What were you thinking about when you actually won?
Stonie: I just focused on breathing, making sure everything went down.
How did you feel when you realized you won?
Stonie: It’s a crazy feeling. It’s just a surreal feeling.
What did you do after the contest?
Stonie: I was in pain after. We’re always in pain, it’s a sprint, you go in there and you give it 100 percent, so we’re used to it, used to the fatigue, used to the pain. We’re eating 60 hot dogs, it’s a lot of food. You’re most tired right after the contest.
What did you say to Chestnut after the contest?

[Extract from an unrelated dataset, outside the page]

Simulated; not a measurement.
{"formula": "Fr2RbInF6", "space_group": "Fm-3m", "property": "spin–orbit splittings at the band edges", "method": {"name": "r²SCAN with spin–orbit coupling", "program": "dft", "known_error": "In our tests on 11 semiconductors with no atom heavier than tellurium, r²SCAN's split-off energies were typically 5% under the measured ones (in Carrier and Wei, arXiv:cond-mat/0403409), while its gaps are usually too narrow, and its spin splittings have had only one test against measurement (Sakano et al., arXiv:1205.3005)."}, "notes": ["The bands, and so the gap, were made self-consistent with spin–orbit coupling, with no atom moved.", "The crystal has an inversion, which with time reversal keeps every level twofold, so no band's spins are split.", "The remaining notes are on the crystal's structure and ground state.", "Nearly all the compounds of Fr from which the hull is built are copies of like elements' compounds, so a missing competing phase is likelier than usual.", "The gap of a halide in r²SCAN is typically 25 to 35% too narrow, by our tests."], "values": {"r²SCAN_gap_without_the_coupling_eV": 6.13, "r²SCAN_gap_with_the_coupling_eV": 6.11, "valence_top_at": "L", "conduction_bottom_at": "Γ", "valence_spin_splitting_meV": 0, "valence_spin_splitting_coefficient_α_eV_Å": 0, "conduction_spin_splitting_meV": 0, "conduction_spin_splitting_coefficient_α_eV_Å": 0}, "structure": {"cell": {"a": 9.529}, "sites": [["Fr", "8c", 0.25, 0.25, 0.25], ["Rb", "4a", 0, 0, 0], ["In", "4b", 0.5, 0.5, 0.5], ["F", "24e", 0.2815, 0, 0]], "relaxed_in": "r²SCAN", "starting_structure": "a guess, made by putting other elements into another crystal's structure, with its cell estimated from like compounds, by learned potentials and a fit to DFT's volumes"}, "ground_state": {"method": "r²SCAN", "program": "dft", "energy_above_hull_meV_per_atom": 0, "magnetic_order": "none"}, "notes_on_the_results": {"notes": ["Without the coupling, neither edge is a threefold level that lies clear of the other bands, so no split-off energy is given."]}, "run_times": {"this_property": ["r²SCAN+SOC single point with band energies (10 atoms, 4×4×4 k-mesh, with a search for the band edges over many further k-points): 34 s on 16 vCPUs (AMD EPYC)."]}}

Stonie: It was hard. I met up with him later. There’s an after party, I said “good job” and stuff, shot the breeze with him.
What did he say to you?
Stonie: He just congratulated me, said “good job,” said I was a tough competitor.
Now that you’ve won the big contest, what do you plan to do in the near future?
Stonie: Well, Major League Eating, they hold 50-odd contests a year, and I’m competing probably one a month on average. (This week) I’ll take a nice rest, taking a break. I think the next thing is ... the Hooters chicken wings (contest), down in Florida.
Stonie: Trying to do my best to get my name out there. Maybe have a YouTube channel and put up fun videos. I might grab a few pints of ice cream (laughs).
Is there any food you can’t handle?
Stonie: I don’t like spicy food. I could never do spicy food. It’s hard, because a few years ago I said I would never do oysters either, but I got a chance to fly to Ireland (for an oyster eating competition). I said “I can’t pass this up.” But I can’t do spicy foods.
Like buffalo wings?
Stonie: Yeah, buffalo wings. I think in the circuit, there’s jalapeno eating.
How big is the win at Nathan’s this weekend for your career?
Stonie: I mean, I’m still catching up with emails. The Nathan’s contest, it’s an iconic Fourth of July thing for competitive eating over the last few years. It’s definitely grown to a more broad audience, more people following it, but the Nathan’s contest is by far the most recognized, prestigious contest. Nathan’s contest has a really high pool in the rankings system. I’m (ranked) second. It might bump me up to number one. There’s definitely going to be a really big fallout, really big opportunity.
What kind of opportunity?
Stonie: Like this past year, Joey has been getting to Nathan’s qualifiers, showing up, smiling, getting paid to do that. He’s done a lot of solo events to come up and set a world record. It’s a lot of more endorsement things. Everyone wants the champion, and Joey’s been that for the past eight-odd years. So it will be interesting to see.